TASK PROMPT - Lines to return, exactly: from the line with "O 1.503 7.215 2.046" to the line with "O 9.255 5.559 5.771" in the entries below, both included.

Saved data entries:
☆ ☆ ☆ ☆
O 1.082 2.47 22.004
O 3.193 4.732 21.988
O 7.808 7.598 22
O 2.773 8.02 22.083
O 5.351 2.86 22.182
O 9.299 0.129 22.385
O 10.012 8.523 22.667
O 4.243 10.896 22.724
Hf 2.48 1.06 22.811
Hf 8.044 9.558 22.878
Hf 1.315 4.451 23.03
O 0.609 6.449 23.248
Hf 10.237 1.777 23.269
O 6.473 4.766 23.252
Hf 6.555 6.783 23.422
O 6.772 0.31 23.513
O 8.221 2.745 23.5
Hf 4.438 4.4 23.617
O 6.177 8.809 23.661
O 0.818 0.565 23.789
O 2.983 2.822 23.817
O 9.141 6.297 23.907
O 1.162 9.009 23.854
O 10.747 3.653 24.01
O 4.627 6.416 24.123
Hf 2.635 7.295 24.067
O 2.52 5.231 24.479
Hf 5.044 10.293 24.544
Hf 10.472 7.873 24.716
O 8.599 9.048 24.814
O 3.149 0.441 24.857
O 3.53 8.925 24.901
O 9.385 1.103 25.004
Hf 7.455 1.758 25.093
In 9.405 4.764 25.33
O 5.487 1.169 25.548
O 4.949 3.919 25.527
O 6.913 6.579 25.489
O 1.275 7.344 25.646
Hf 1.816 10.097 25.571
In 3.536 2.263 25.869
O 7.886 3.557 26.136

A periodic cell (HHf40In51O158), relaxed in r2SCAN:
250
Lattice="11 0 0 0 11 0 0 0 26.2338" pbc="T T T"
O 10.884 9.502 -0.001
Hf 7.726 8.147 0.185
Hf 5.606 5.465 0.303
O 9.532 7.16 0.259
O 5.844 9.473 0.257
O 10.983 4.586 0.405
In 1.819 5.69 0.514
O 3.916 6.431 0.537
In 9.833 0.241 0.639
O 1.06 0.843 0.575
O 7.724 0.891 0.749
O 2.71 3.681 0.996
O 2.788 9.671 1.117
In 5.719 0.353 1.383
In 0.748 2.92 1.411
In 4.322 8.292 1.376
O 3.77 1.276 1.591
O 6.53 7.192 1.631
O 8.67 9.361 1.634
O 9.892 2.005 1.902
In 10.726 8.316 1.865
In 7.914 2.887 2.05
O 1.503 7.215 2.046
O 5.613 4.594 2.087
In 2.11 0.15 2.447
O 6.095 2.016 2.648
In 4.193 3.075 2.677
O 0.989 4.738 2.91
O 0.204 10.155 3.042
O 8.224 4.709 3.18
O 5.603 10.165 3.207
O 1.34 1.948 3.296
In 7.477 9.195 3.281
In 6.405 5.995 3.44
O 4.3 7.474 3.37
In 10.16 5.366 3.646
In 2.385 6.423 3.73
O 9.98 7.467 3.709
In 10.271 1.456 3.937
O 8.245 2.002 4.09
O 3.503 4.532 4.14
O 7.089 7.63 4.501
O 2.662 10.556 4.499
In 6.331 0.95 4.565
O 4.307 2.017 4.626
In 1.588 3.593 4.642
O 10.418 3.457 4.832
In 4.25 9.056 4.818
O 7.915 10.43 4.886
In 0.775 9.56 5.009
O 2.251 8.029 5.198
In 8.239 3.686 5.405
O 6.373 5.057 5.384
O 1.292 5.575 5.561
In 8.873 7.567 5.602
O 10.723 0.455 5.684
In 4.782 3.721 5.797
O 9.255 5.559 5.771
☆ ☆ ☆ ☆
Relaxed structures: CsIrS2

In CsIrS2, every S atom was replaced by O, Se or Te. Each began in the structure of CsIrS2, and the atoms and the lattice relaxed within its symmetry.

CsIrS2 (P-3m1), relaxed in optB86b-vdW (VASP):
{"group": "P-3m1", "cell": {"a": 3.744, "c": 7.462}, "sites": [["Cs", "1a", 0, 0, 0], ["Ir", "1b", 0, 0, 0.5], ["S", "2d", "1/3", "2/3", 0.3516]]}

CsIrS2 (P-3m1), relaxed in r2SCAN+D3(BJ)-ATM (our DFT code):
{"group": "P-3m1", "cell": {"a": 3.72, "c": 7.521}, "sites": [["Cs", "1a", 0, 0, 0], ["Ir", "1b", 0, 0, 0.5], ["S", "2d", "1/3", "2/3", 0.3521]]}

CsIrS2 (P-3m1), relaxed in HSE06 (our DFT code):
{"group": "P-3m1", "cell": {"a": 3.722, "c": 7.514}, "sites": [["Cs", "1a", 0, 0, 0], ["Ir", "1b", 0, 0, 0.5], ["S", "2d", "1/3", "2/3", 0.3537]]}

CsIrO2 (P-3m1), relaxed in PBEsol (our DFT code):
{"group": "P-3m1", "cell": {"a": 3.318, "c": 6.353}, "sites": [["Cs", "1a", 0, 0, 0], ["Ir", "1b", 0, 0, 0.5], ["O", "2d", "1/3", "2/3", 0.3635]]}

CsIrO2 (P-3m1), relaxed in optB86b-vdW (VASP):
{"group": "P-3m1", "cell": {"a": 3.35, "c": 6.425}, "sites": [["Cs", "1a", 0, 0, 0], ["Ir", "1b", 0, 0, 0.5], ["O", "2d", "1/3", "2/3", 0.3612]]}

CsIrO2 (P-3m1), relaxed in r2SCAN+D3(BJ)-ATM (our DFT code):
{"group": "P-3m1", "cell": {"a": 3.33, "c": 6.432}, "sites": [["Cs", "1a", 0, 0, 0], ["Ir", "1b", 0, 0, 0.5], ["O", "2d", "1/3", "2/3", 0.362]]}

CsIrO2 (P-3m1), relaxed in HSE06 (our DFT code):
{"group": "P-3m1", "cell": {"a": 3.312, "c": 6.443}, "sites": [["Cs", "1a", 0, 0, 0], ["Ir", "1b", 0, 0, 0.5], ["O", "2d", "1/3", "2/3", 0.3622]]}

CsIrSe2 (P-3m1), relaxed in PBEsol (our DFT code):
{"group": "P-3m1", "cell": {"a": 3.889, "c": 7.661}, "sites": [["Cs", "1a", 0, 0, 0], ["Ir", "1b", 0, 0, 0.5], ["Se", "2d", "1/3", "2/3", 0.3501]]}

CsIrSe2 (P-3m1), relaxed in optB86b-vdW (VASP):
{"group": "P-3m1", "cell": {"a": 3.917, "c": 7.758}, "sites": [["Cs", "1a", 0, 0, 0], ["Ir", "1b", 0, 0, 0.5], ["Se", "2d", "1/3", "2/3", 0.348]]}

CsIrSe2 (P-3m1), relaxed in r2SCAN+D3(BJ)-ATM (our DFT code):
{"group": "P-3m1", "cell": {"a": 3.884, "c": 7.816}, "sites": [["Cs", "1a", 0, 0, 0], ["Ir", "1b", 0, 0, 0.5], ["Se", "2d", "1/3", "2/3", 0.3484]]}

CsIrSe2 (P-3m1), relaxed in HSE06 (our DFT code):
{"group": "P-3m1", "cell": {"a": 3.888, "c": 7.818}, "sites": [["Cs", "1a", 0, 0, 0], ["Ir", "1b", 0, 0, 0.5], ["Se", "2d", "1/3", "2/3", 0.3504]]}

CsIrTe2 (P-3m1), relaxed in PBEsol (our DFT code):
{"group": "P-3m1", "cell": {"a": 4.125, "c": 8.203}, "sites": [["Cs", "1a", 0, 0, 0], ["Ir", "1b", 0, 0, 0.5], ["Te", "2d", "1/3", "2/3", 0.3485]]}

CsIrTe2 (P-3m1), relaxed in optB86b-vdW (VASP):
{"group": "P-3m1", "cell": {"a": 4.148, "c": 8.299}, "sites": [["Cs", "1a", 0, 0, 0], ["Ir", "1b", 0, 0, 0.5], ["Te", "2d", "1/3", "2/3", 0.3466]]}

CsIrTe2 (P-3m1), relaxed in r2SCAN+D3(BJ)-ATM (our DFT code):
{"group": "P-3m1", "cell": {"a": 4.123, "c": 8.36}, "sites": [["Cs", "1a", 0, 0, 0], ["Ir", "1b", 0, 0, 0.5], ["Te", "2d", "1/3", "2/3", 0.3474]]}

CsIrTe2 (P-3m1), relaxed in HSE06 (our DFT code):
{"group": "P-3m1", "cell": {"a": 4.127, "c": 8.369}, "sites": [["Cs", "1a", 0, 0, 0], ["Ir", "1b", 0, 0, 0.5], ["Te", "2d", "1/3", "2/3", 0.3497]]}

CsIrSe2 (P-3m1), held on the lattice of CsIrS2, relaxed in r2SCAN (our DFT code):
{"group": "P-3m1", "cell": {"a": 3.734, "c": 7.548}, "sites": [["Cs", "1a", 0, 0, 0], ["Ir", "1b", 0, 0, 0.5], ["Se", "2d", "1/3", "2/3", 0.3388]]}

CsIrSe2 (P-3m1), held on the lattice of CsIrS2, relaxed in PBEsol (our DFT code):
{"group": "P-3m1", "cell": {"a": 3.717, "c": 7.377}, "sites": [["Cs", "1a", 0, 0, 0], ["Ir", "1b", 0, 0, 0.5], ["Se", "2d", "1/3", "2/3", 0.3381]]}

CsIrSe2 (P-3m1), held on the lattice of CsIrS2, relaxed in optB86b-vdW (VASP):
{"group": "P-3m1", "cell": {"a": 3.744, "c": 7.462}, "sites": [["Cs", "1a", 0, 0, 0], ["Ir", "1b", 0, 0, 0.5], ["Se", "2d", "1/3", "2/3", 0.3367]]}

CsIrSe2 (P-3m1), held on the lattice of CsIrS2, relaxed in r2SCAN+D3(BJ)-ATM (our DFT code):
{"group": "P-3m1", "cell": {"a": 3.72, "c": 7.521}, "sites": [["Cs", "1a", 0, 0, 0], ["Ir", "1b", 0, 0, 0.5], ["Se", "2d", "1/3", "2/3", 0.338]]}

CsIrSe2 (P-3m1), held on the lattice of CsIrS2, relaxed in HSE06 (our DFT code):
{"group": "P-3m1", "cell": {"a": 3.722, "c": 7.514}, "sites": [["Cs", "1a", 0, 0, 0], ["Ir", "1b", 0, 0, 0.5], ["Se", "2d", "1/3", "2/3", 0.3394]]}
☆ ☆ ☆ ☆
RESPONSE BELOW -
O 1.503 7.215 2.046
O 5.613 4.594 2.087
In 2.11 0.15 2.447
O 6.095 2.016 2.648
In 4.193 3.075 2.677
O 0.989 4.738 2.91
O 0.204 10.155 3.042
O 8.224 4.709 3.18
O 5.603 10.165 3.207
O 1.34 1.948 3.296
In 7.477 9.195 3.281
In 6.405 5.995 3.44
O 4.3 7.474 3.37
In 10.16 5.366 3.646
In 2.385 6.423 3.73
O 9.98 7.467 3.709
In 10.271 1.456 3.937
O 8.245 2.002 4.09
O 3.503 4.532 4.14
O 7.089 7.63 4.501
O 2.662 10.556 4.499
In 6.331 0.95 4.565
O 4.307 2.017 4.626
In 1.588 3.593 4.642
O 10.418 3.457 4.832
In 4.25 9.056 4.818
O 7.915 10.43 4.886
In 0.775 9.56 5.009
O 2.251 8.029 5.198
In 8.239 3.686 5.405
O 6.373 5.057 5.384
O 1.292 5.575 5.561
In 8.873 7.567 5.602
O 10.723 0.455 5.684
In 4.782 3.721 5.797
O 9.255 5.559 5.771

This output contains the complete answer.